Work to complete » Using the data below, return the stretch from the line that contains "## B8 AlP, Ge<sub>Al</sub>, 1 in 36" through the line that contains "r2SCAN+rVV10 results", both included, exactly as it stands and nothing beyond it.

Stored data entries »

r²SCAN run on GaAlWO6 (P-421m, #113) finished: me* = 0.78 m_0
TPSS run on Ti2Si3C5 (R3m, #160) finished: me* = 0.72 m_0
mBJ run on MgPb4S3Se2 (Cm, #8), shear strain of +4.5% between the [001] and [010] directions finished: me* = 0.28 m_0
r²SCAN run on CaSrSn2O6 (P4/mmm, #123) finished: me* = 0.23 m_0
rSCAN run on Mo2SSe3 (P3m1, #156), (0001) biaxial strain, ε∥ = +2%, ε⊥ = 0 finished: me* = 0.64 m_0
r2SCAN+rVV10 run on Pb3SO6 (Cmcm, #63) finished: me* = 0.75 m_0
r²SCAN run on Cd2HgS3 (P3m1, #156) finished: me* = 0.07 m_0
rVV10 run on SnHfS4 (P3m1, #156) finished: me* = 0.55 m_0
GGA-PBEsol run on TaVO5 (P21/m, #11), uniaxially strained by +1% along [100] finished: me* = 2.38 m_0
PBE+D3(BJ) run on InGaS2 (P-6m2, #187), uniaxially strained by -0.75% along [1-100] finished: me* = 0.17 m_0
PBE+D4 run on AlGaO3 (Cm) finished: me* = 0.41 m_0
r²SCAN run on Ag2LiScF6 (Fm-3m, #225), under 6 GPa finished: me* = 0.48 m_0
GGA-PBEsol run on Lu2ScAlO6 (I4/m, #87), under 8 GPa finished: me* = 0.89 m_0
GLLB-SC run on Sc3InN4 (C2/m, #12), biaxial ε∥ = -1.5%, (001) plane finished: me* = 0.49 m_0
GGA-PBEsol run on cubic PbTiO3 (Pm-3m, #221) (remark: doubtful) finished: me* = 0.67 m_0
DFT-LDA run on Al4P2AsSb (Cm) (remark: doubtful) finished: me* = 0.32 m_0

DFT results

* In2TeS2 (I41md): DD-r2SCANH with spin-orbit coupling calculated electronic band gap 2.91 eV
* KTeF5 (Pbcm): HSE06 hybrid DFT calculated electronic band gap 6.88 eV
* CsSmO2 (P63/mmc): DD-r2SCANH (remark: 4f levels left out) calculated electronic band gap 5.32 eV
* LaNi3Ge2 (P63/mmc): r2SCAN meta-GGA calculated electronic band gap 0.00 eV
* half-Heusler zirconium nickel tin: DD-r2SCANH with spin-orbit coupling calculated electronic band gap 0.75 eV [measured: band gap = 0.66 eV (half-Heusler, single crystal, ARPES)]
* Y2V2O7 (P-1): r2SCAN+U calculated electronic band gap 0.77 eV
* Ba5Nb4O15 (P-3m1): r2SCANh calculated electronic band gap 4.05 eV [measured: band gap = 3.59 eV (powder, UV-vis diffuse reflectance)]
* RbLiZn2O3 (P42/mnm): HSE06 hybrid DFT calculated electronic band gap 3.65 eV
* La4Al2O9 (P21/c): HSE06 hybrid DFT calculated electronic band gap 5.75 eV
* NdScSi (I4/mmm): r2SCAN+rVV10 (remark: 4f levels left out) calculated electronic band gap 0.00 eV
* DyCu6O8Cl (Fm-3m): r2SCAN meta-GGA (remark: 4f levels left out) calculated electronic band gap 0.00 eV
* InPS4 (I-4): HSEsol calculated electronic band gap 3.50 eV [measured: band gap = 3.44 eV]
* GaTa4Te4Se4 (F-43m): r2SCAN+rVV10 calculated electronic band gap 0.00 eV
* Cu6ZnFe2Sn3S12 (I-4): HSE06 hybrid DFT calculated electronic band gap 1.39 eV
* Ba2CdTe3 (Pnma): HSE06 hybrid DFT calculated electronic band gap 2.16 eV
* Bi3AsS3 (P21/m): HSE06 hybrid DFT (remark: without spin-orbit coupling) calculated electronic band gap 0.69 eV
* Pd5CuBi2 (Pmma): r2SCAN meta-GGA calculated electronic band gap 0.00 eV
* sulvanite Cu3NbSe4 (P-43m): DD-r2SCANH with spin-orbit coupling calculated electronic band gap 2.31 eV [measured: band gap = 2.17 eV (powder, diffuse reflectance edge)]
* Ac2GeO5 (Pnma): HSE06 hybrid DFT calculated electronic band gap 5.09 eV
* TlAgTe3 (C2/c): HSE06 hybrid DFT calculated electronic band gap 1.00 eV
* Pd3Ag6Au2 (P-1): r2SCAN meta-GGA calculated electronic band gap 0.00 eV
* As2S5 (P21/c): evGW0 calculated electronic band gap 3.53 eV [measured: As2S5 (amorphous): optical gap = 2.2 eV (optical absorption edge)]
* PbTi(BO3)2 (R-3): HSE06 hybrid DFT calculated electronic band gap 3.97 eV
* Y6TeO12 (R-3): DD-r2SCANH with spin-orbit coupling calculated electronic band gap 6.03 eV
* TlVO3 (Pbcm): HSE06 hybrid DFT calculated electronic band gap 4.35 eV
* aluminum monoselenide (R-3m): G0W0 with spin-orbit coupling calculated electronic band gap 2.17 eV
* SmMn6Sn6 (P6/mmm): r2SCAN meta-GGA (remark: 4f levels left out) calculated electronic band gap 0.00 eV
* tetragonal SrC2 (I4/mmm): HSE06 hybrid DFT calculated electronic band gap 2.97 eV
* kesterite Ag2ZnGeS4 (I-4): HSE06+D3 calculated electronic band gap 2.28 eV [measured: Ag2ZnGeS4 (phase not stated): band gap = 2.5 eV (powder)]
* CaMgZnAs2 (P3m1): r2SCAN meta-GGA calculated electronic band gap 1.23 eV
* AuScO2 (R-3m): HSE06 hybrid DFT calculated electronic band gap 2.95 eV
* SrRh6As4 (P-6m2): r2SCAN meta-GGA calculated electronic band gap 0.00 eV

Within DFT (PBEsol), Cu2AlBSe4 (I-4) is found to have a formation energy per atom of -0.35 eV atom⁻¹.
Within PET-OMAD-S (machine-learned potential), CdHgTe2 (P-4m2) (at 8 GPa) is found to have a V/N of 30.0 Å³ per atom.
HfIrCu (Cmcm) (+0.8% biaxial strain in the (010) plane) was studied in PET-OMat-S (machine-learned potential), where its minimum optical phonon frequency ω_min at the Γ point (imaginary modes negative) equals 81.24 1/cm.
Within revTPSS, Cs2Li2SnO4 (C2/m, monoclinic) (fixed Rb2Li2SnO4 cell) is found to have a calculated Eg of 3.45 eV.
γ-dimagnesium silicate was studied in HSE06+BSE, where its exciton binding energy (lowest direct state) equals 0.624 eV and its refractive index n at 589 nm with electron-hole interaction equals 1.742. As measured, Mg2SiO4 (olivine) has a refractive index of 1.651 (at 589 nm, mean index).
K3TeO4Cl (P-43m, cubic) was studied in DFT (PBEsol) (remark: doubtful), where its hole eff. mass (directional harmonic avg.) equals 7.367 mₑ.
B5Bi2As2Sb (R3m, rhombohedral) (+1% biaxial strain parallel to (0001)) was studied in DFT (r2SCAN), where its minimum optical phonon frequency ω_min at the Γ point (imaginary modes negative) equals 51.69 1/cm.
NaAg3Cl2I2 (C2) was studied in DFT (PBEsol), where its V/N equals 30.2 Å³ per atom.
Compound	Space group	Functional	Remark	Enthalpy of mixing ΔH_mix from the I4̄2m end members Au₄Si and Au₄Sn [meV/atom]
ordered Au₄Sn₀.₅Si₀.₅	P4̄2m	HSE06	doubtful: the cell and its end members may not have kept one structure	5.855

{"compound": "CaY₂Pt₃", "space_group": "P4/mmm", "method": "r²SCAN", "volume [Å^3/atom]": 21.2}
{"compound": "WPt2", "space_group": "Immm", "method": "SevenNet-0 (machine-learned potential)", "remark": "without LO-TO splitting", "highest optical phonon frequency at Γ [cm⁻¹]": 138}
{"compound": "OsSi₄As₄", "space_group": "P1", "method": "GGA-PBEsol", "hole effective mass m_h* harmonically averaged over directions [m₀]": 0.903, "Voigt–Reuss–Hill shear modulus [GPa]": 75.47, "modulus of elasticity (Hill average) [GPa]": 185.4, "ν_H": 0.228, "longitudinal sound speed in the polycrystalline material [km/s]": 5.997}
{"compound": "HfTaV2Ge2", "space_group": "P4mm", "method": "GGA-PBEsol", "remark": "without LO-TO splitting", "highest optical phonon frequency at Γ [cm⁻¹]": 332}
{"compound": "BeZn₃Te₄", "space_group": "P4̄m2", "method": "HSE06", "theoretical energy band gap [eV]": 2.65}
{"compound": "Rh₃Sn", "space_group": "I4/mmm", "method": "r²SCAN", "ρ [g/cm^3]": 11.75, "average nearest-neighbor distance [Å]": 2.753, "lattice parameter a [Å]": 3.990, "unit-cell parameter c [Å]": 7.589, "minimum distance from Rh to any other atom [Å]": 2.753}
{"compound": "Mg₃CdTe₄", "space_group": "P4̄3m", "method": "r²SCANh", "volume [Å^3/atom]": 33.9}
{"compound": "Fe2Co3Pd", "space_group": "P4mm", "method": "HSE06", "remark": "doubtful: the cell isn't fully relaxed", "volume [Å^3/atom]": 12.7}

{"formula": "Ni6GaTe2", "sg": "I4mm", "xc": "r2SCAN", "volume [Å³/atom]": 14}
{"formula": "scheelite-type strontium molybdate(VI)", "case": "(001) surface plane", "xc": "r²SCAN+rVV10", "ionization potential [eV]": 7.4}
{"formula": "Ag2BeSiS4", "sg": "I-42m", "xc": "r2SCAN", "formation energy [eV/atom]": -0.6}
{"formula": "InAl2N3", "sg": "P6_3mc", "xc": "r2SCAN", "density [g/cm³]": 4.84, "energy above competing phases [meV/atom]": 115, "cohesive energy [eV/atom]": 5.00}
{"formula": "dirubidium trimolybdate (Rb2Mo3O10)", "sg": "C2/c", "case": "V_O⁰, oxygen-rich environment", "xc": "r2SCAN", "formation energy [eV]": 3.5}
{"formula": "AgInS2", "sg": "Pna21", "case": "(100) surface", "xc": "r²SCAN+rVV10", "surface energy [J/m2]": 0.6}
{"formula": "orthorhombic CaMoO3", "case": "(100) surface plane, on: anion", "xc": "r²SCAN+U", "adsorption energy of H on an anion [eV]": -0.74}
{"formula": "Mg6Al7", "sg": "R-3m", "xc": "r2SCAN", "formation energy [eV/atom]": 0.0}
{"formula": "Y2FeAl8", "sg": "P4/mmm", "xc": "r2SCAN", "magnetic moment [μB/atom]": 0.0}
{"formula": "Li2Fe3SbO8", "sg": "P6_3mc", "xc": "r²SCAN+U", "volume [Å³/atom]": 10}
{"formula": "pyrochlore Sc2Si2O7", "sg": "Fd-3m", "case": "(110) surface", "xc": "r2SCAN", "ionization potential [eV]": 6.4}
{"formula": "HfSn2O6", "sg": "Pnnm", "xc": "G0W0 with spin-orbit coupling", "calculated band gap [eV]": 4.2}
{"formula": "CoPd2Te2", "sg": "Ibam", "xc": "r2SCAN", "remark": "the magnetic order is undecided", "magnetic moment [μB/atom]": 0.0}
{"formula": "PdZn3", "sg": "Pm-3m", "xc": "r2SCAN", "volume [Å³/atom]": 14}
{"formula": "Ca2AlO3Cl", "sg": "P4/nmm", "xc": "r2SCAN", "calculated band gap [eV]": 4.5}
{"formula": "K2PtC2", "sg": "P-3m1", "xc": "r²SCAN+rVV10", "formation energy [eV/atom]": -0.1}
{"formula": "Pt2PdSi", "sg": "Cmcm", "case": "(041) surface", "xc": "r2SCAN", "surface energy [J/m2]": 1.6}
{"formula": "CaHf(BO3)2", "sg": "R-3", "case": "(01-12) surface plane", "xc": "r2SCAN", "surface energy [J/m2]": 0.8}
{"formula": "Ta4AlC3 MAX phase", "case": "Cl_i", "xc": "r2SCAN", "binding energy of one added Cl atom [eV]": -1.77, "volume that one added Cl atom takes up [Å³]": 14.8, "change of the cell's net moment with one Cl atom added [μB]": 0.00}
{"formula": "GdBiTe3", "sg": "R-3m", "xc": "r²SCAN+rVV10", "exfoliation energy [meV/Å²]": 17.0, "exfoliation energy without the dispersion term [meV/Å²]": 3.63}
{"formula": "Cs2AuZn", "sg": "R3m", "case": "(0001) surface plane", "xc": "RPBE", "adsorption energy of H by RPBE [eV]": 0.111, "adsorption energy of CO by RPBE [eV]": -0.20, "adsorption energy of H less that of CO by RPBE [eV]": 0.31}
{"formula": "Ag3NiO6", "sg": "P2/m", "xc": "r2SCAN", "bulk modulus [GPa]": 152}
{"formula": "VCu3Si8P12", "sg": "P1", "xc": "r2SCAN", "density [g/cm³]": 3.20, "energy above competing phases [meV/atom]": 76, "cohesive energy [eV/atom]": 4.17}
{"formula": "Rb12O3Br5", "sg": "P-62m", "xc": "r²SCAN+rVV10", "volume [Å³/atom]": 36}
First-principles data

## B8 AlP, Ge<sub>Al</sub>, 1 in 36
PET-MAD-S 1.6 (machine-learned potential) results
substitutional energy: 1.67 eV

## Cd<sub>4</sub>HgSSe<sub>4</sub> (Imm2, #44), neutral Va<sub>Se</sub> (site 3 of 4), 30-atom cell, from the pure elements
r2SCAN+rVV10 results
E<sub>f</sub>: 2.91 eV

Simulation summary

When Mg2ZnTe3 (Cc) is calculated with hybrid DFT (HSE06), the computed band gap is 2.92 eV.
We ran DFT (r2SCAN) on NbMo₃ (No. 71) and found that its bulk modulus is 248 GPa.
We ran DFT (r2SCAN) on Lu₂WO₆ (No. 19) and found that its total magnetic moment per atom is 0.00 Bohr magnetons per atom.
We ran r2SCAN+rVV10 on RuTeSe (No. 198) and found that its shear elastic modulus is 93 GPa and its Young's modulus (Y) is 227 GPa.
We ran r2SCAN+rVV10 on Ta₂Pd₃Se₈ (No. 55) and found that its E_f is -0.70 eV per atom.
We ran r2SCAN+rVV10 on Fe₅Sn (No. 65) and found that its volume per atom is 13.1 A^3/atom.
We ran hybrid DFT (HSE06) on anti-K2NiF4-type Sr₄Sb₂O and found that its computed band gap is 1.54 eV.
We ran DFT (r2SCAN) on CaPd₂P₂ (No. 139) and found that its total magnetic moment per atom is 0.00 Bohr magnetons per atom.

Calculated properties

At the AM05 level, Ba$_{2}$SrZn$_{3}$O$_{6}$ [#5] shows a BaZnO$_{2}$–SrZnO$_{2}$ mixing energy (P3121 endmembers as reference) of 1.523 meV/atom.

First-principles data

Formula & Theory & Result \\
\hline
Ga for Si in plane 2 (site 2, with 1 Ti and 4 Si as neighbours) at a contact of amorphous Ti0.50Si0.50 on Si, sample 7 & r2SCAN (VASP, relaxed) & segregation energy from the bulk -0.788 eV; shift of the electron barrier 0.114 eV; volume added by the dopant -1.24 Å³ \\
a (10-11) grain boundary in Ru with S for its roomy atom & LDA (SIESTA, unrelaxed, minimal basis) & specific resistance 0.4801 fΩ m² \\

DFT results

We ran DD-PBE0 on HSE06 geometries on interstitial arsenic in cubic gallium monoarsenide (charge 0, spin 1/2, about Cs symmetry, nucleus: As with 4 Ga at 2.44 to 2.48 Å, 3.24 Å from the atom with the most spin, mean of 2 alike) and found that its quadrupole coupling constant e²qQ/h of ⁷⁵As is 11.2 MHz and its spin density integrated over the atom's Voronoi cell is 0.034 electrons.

Task solution »
## B8 AlP, Ge<sub>Al</sub>, 1 in 36
PET-MAD-S 1.6 (machine-learned potential) results
substitutional energy: 1.67 eV

## Cd<sub>4</sub>HgSSe<sub>4</sub> (Imm2, #44), neutral Va<sub>Se</sub> (site 3 of 4), 30-atom cell, from the pure elements
r2SCAN+rVV10 results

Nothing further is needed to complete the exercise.